August 10, 2022 Mike Vizard cloud-native applications, cloudnativeday22, google

Containers and serverless computing frameworks play a critical role in making environments more resilient as organizations increasingly depend on the availability of applications to drive revenue.

Steve McGhee, co-author of Enterprise Roadmap to SRE: How to Build and Sustain an SRE Function and a reliability advocate at Google, tells attendees at the virtual CloudNativeDay summit that smaller containers coupled with serverless computing frameworks make it simpler to build modular components that not only isolate dependencies but also make it easier to restore services in the event of a disruption.

That approach then enables IT teams to architect services using application programming interfaces (APIs) that enable software components to be deployed in a manner that advances service objectives, he notes. In addition, it then becomes easier to roll back application services in the event that an update has unforeseen consequences, adds McGhee.

However, McGhee also warns that resiliency comes at a cost. IT teams may aspire to provide “five nines of availability,” but each of those nines adds about $10,000 to the total cost of the IT environment. IT leaders need to carefully evaluate what level of resiliency is required for each element of an application environment, explains McGhee. “It can be a fool’s errand,” he says.

When it comes to containers, much of the focus has been on enabling developers to build and deploy applications faster; applications based on microservices that are constructed using containers also are generally more resilient. If a microservice suddenly becomes unavailable, calls to its API are rerouted to another service to ensure availability. The challenge then becomes monitoring the application environment to determine when services are being adversely affected because rerouting API calls tends to have an adverse impact on application performance over time.
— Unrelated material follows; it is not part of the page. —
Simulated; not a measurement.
{"material": "amorphous Sn₅₃Zn₃₉In₈ oxide", "family": "amorphous oxide semiconductors", "design": {"base": "Sn", "second": "Zn", "second_percent": 39, "third": "In", "third_percent": 8, "fourth": null, "fourth_percent": 0}, "nominal_atomic_percent": {"In": 3.11, "O": 61.09, "Sn": 20.62, "Zn": 15.18}, "method": "One cell of this glass, which learned potentials quenched from the melt and DFT then relaxed. One cell's values scatter about the glass's. Springs kept the hot anions from pairing. So fast a quench leaves more disorder than a real glass has, and the composition may really crystallise or unmix. VASP then calculated the cells in r²SCAN+rVV10 at one k-point, without spin. A cell counts as relaxed if no force is over 0.15 eV/Å. A learned potential proposes how the ions follow a strain or a field, and directions in which it slides are pinned. That can leave one cell's modulus a fifth too high. The moduli are Voigt's averages, an upper bound. Neighbours are counted within 1.32 times the cation's usual distance to its three nearest anions, and their means are over the cations. The mean bond length averages each kind of bond's median. The formation energy is from the elements' crystals and molecules, whose runs had their own cutoff and k-meshes, with no correction. The electrons' responses are plain r²SCAN's. The spectrum is of independent electrons on a finer mesh, with the empty bands raised by HSE06's shift. Tauc's line is fitted where α is 30,000 to 200,000 per cm, and no gap is given where it ends well below the cells' lowest transitions. The index is at 633 nm, from ε∞ in a finite field, with that spectrum's dispersion.", "check_against_measurements": {"summary": "Against measurements on dense films and bulk glasses of oxides and oxynitrides, this method's mean error, and its root-mean-square error in a change, were: density 1% low and 5% (45 cases); Young's modulus 18% low and 21% (29 cases); index 1% high and 3% (34 cases); dielectric constant κ 3% low and 37% (76 cases); Tauc gap 13% low and 23% (31 cases, and 1 with no value). Over amorphous materials of all sorts, they were 1% high and 2% for 50 bond lengths, and 1% high and 13% for 53 coordination numbers. No formation energy or thermal conductivity was compared.", "properties": {"density": {"bar": "met", "least_change_taken_as_resolved": "12%"}, "Young's modulus": {"bar": "missed, with an error in a change of 21% (23% among films), against a bar of 11% and 64% for predicting no change", "least_change_taken_as_resolved": "26%"}, "refractive index": {"bar": "missed, with an error in a change of 4.1% among films, against a bar of 3.5% and 19% for predicting no change", "least_change_taken_as_resolved": "7%"}, "dielectric constant κ": {"bar": "missed, with an error in a change of 37% (45% among films), against a bar of 15% and 90% for predicting no change", "least_change_taken_as_resolved": "57%"}, "mean bond length": {"bar": "missed, with an error in a change of 2.7% among films, against a bar of 2% and 22% for predicting no change", "least_change_taken_as_resolved": "4%"}, "mean coordination number": {"bar": "missed, with an error in a change of 13% (15% among films), against a bar of 10% and 69% for predicting no change", "least_change_taken_as_resolved": "17%"}}}, "atoms_in_the_cell": {"In": 2, "O": 60, "Sn": 21, "Zn": 15}, "density_g_per_cm3": 6.459, "youngs_modulus_gpa": 100.887, "mean_coordination": 5.316, "mean_bond_length_angstrom": 2.05, "formation_energy_ev_per_atom": -1.685, "static_dielectric_constant": 15.283, "bulk_modulus_gpa": 105.185, "shear_modulus_gpa": 37.64, "hse06_gap_between_levels_at_gamma_ev": 2.114, "failures": [], "structure_from_the_learned_potential": {"cubic_cell_side_angstrom": 10.653, "positions_angstrom": {"In": [[7.546, 4.36, 4.154], [10.428, 9.508, 5.031]], "O": [[9.565, 0.301, 7.879], [4.557, 5.801, 7.604], [5.485, 4.21, 3.787], [9.134, 5.819, 3.963], [9.238, 2.95, 10.515], [0.778, 10.235, 3.344], [6.134, 7.146, 10.092], [3.738, 1.09, 3.354], [9.121, 6.677, 9.344], [6.103, 3.513, 1.153], [0.736, 4.208, 5.328], [1.775, 2.868, 0.259], [1.129, 2.399, 3.229], [8.159, 5.45, 0.81], [3.678, 6.424, 4.902], [3.155, 9.174, 4.296], [9.988, 3.932, 8.162], [6.706, 6.504, 4.295], [2.928, 7.18, 1.859], [9.98, 6.503, 6.542], [1.092, 7.618, 4.453], [4.189, 9.048, 6.761], [8.119, 7.939, 1.72], [0.366, 8.736, 9.267], [9.29, 0.926, 2.14], [4.721, 2.601, 8.132], [6.091, 0.233, 7.549], [2.791, 0.507, 8.898], [10.318, 0.966, 5.301], [0.582, 5.385, 2.246], [5.12, 9.733, 10.155], [3.269, 4.154, 2.602], [3.207, 7.681, 9.739], [2.194, 4.065, 8.189], [6.469, 1.323, 2.394], [3.536, 3.535, 5.693], [0.247, 8.278, 1.477], [5.469, 6.695, 1.921], [7.554, 8.929, 8.451], [5.741, 1.551, 5.052], [6.846, 1.413, 10.271], [8.521, 9.989, 10.603], [0.571, 0.582, 10.368], [4.043, 4.966, 10.554], [2.733, 9.737, 1.145], [7.883, 2.148, 7.845], [6.766, 4.552, 9.339], [6.56, 4.184, 6.234], [6.072, 9.29, 4.787], [8.621, 8.664, 4.627], [1.099, 9.322, 6.659], [8.613, 3.386, 2.671], [0.903, 1.827, 7.736], [8.795, 2.967, 5.235], [1.889, 6.697, 7.38], [1.348, 5.741, 10.162], [4.246, 1.739, 0.736], [5.41, 9.256, 2.084], [6.899, 7.046, 6.801], [2.946, 0.861, 5.966]], "Sn": [[4.535, 10.583, 4.894], [9.884, 2.141, 3.66], [7.754, 0.229, 8.86], [0.836, 10.446, 8.398], [7.924, 2.164, 1.225], [6.103, 5.401, 0.536], [4.839, 5.061, 5.746], [6.712, 8.199, 3.168], [2.873, 2.406, 7.285], [2.489, 0.914, 0.308], [7.965, 8.089, 10.279], [4.886, 2.593, 2.676], [2.627, 7.974, 5.932], [3.03, 5.802, 8.899], [2.039, 4.681, 1.075], [8.772, 4.698, 9.645], [9.68, 2.188, 6.877], [8.366, 6.907, 5.508], [4.367, 8.236, 0.638], [1.837, 8.649, 2.742], [6.204, 2.216, 6.808]], "Zn": [[1.319, 7.701, 10.591], [1.932, 0.916, 4.21], [4.063, 6.001, 3.044], [6.294, 8.892, 6.772], [5.694, 0.217, 0.959], [10.113, 10.099, 1.135], [5.302, 2.778, 9.987], [0.339, 2.655, 9.649], [0.715, 4.984, 7.058], [10.509, 7.473, 8.02], [9.499, 6.408, 1.991], [2.203, 3.665, 4.25], [0.427, 5.746, 4.222], [6.315, 6.142, 8.3], [4.366, 10.021, 8.439]]}}, "structure_relaxed_by_dft": {"cubic_cell_side_angstrom": 10.623, "positions_angstrom": {"In": [[7.528, 4.344, 4.113], [10.381, 9.477, 5.026]], "O": [[9.541, 0.297, 7.835], [4.536, 5.78, 7.588], [5.468, 4.203, 3.79], [9.102, 5.805, 3.943], [9.224, 2.938, 10.48], [0.758, 10.187, 3.324], [6.124, 7.124, 10.056], [3.717, 1.08, 3.335], [9.096, 6.663, 9.297], [6.101, 3.513, 1.179], [0.714, 4.136, 5.329], [1.769, 2.863, 0.261], [1.138, 2.389, 3.181], [8.156, 5.451, 0.813], [3.655, 6.407, 4.896], [3.144, 9.138, 4.281], [9.952, 3.933, 8.118], [6.664, 6.497, 4.267], [2.911, 7.14, 1.849], [9.941, 6.482, 6.511], [1.08, 7.579, 4.453], [4.169, 9.012, 6.76], [8.082, 7.948, 1.705], [0.351, 8.715, 9.253], [9.255, 0.908, 2.143], [4.717, 2.607, 8.109], [6.066, 0.249, 7.527], [2.793, 0.523, 8.891], [10.322, 0.972, 5.273], [0.588, 5.356, 2.257], [5.139, 9.681, 10.124], [3.277, 4.137, 2.598], [3.195, 7.649, 9.713], [2.185, 4.045, 8.181], [6.461, 1.314, 2.405], [3.53, 3.535, 5.695], [0.22, 8.212, 1.486], [5.448, 6.688, 1.908], [7.556, 8.909, 8.397], [5.716, 1.562, 5.03], [6.823, 1.421, 10.232], [8.492, 9.983, 10.566], [0.561, 0.572, 10.352], [4.041, 4.935, 10.526], [2.717, 9.691, 1.137], [7.88, 2.153, 7.815], [6.753, 4.523, 9.32], [6.567, 4.195, 6.23], [6.056, 9.289, 4.783], [8.58, 8.631, 4.593], [1.095, 9.293, 6.647], [8.611, 3.396, 2.63], [0.906, 1.822, 7.706], [8.736, 2.932, 5.2], [1.868, 6.676, 7.367], [1.325, 5.707, 10.135], [4.236, 1.738, 0.74], [5.372, 9.244, 2.102], [6.858, 7.017, 6.775], [2.941, 0.857, 5.954]], "Sn": [[4.511, 10.561, 4.876], [9.866, 2.145, 3.63], [7.738, 0.242, 8.824], [0.836, 10.421, 8.384], [7.905, 2.146, 1.215], [6.103, 5.39, 0.545], [4.84, 5.06, 5.733], [6.704, 8.208, 3.168], [2.874, 2.394, 7.278], [2.472, 0.916, 0.335], [7.944, 8.078, 10.231], [4.878, 2.582, 2.678], [2.618, 7.949, 5.925], [3.017, 5.775, 8.883], [2.044, 4.668, 1.083], [8.759, 4.688, 9.621], [9.67, 2.199, 6.836], [8.324, 6.876, 5.49], [4.354, 8.208, 0.642], [1.822, 8.6, 2.74], [6.198, 2.229, 6.784]], "Zn": [[1.303, 7.666, 10.559], [1.904, 0.901, 4.207], [4.056, 5.982, 3.043], [6.269, 8.874, 6.758], [5.678, 0.217, 0.954], [10.082, 10.053, 1.144], [5.275, 2.795, 9.966], [0.351, 2.66, 9.603], [0.719, 4.978, 7.038], [10.494, 7.463, 7.978], [9.502, 6.435, 1.98], [2.21, 3.639, 4.241], [0.417, 5.7, 4.225], [6.292, 6.12, 8.282], [4.362, 10.003, 8.426]]}}, "run_times": ["melt and quench on the learned potential PET-MAD-S 1.6 (with VASP's single points, to correct its pressure), 6 runs (98 to 100 atoms): 2,923 to 5,331 s each on 16 vCPUs (AMD EPYC, Intel Xeon).", "r²SCAN+rVV10 relaxation in VASP, 6 runs (98 to 100 atoms): 551 to 1,885 s each on 16 vCPUs (AMD EPYC, Intel Xeon).", "r²SCAN response to a field in VASP, 4 runs (98 to 100 atoms): 1,869 to 4,763 s each on 16 vCPUs (AMD EPYC, Intel Xeon).", "r²SCAN+rVV10 force constants in VASP, 4 runs (98 to 100 atoms): 1,514 to 1,884 s each on 16 vCPUs (AMD EPYC, Intel Xeon).", "r²SCAN+rVV10 elastic constants in VASP, 5 runs (98 to 100 atoms): 2,667 to 5,968 s each on 16 vCPUs (AMD EPYC, Intel Xeon).", "HSE06 levels in VASP, 4 runs (98 to 100 atoms): 283 to 442 s each on 16 vCPUs (AMD EPYC, Intel Xeon).", "r²SCAN optical spectrum in VASP, 4 runs (98 to 100 atoms): 1,835 to 2,224 s each on 16 vCPUs (AMD EPYC).", "r²SCAN+rVV10 elastic constants in VASP, with no result: 1,626 s on 16 vCPUs (AMD EPYC)."]}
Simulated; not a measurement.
{"formula": "C10H14CuN2O6Se", "space_group": "P-1", "property": "Bader charges", "method": {"name": "r²SCAN+rVV10, with Bader's analysis of the density", "program": "our DFT code", "known_error": "In our tests on over 100 crystals, our DFT code's and VASP's mean charges of an element differed by 0.01 e in the median, and by about 0.3 e at most, in perchlorates, where our DFT code's match a calculation with all the electrons."}, "notes": ["Sites are numbered by element in the order of the structure's list, and are given only where an element's atoms differ by 0.05 e or more.", "A Bader charge is not an oxidation state: in a salt it's usually smaller, and in an alloy it also counts how the atoms share the space.", "Our own script averages the atoms' charges, and gives any maximum of the density on a bond between two like atoms of a non-metal or metalloid to those atoms.", "The remaining notes are on the crystal's structure and ground state.", "r²SCAN binds monovalent Cu in oxides too weakly against divalent Cu and the metal, by about 0.1 eV for each Cu atom in our test against measurement. So it makes Cu₂O unstable against CuO and Cu, though the real one is stable.", "Without a U, the gap in r²SCAN+rVV10 of a compound with moments on an open d shell can be several times too narrow.", "r²SCAN+rVV10 can choose the wrong magnetic order, or give one to a crystal that really has none."], "structure": {"cell": {"a": 7.731, "b": 8.586, "c": 10.277, "alpha": 72.36, "beta": 88.59, "gamma": 76.33}, "sites": [["N", "2i", 0.0507, 0.1885, 0.0615], ["N", "2i", 0.2884, 0.9116, 0.1712], ["H", "2i", 0.0383, 0.5882, 0.3246], ["H", "2i", 0.1406, 0.6207, 0.9045], ["H", "2i", 0.1866, 0.1387, 0.7591], ["H", "2i", 0.2054, 0.4627, 0.1548], ["H", "2i", 0.3027, 0.0042, 0.5573], ["H", "2i", 0.3398, 0.2673, 0.3283], ["H", "2i", 0.3323, 0.4525, 0.4813], ["H", "2i", 0.3608, 0.9061, 0.848], ["H", "2i", 0.3819, 0.1562, 0.5564], ["H", "2i", 0.3875, 0.4415, 0.7709], ["H", "2i", 0.4127, 0.7386, 0.3477], ["H", "2i", 0.4469, 0.0995, 0.3127], ["H", "2i", 0.4168, 0.3523, 0.0305], ["H", "2i", 0.5189, 0.3713, 0.4346], ["Cu", "2i", 0.1232, 0.0659, 0.2578], ["C", "2i", 0.0139, 0.6519, 0.2158], ["C", "2i", 0.0719, 0.6665, 0.9838], ["C", "2i", 0.1074, 0.5818, 0.1221], ["C", "2i", 0.1111, 0.1953, 0.8307], ["C", "2i", 0.1413, 0.1188, 0.9711], ["C", "2i", 0.273, 0.9604, 0.0334], ["C", "2i", 0.3767, 0.8661, 0.9585], ["C", "2i", 0.4074, 0.7707, 0.2374], ["C", "2i", 0.4829, 0.3291, 0.8305], ["C", "2i", 0.5006, 0.7199, 0.0279], ["O", "2i", 0.0832, 0.7931, 0.6916], ["O", "2i", 0.1933, 0.927, 0.4463], ["O", "2i", 0.2645, 0.5983, 0.5609], ["O", "2i", 0.3442, 0.1944, 0.2705], ["O", "2i", 0.3629, 0.0491, 0.6158], ["O", "2i", 0.3943, 0.3613, 0.4445], ["Se", "2i", 0.0927, 0.7682, 0.5329]], "relaxed_in": "r²SCAN+rVV10", "starting_structure": "a measured one from the Crystallography Open Database"}, "values": {"mean_charges_e": {"N": -1.32, "H": 0.34, "Cu": 1.19, "C": 0.19, "O": -1.21, "Se": 2.02}, "charges_of_unlike_sites_e": {"H1": 0.08, "H2": 0.13, "H3": 0.15, "H4": 0.11, "H5": 0.63, "H6": 0.63, "H7": 0.64, "H8": 0.13, "H9": 0.62, "H10": 0.13, "H11": 0.13, "H12": 0.63, "H13": 0.09, "H14": 0.63, "C1": -0.02, "C2": 0.53, "C3": -0.02, "C4": -0.03, "C5": 0.51, "C6": 0.51, "C7": -0.01, "C8": 0.53, "C9": -0.02, "C10": -0.03, "O1": -1.11, "O2": -1.14, "O3": -1.17, "O4": -1.27, "O5": -1.26, "O6": -1.28}, "mean_basin_volumes_Å3": {"N": 12.3, "H": 4.0, "Cu": 10.9, "C": 10.1, "O": 16.9, "Se": 17.9}}, "ground_state": {"method": "r²SCAN+rVV10", "program": "our DFT code", "energy_above_hull_meV_per_atom": 225, "magnetic_order": "antiferromagnetic"}, "notes_on_the_results": {"notes": ["The remaining notes are on the crystal's structure and ground state.", "Its volume ends 7% smaller than in the measured structure from which it began. The calculation leaves out thermal and zero-point expansion."]}, "run_times": {"this_property": ["Our DFT code, r²SCAN+rVV10 single point with Bader charges (68 atoms, 72 k-points, spin-polarised): 5.2 min on 16 vCPUs (Intel Xeon)."]}}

IT teams also must remain wary of creating single points of failure that could take an application offline. It’s often tempting to containerize a large amount of monolithic code at the core of a microservices-based application rather than fully decomposing the application into a set of granular components. The issue is that the larger the container, the more likely it is there is a single point of failure that can take down the application.

In the age of digital business transformation, there’s more focus on application resiliency simply because more organizations are dependent on applications to drive revenue. Today, application downtime directly equates to suboptimal customer experiences that impact everything from perceived brand reputation to the ability to process transactions. As such, the tolerance among business leaders for application downtime is virtually nil. It’s also why so many organizations are looking to hire site reliability engineers (SREs) to ensure application availability.

The challenge, of course, is that changes in dynamic application environments now come frequently as companies vie to provide better customer experiences via software. As every IT professional knows, unfortunately, each of those changes to an application environment adds more downtime risk. In fact, from both a business and technical perspective, the need for a structured approach to maintain application resiliency has never been more critical.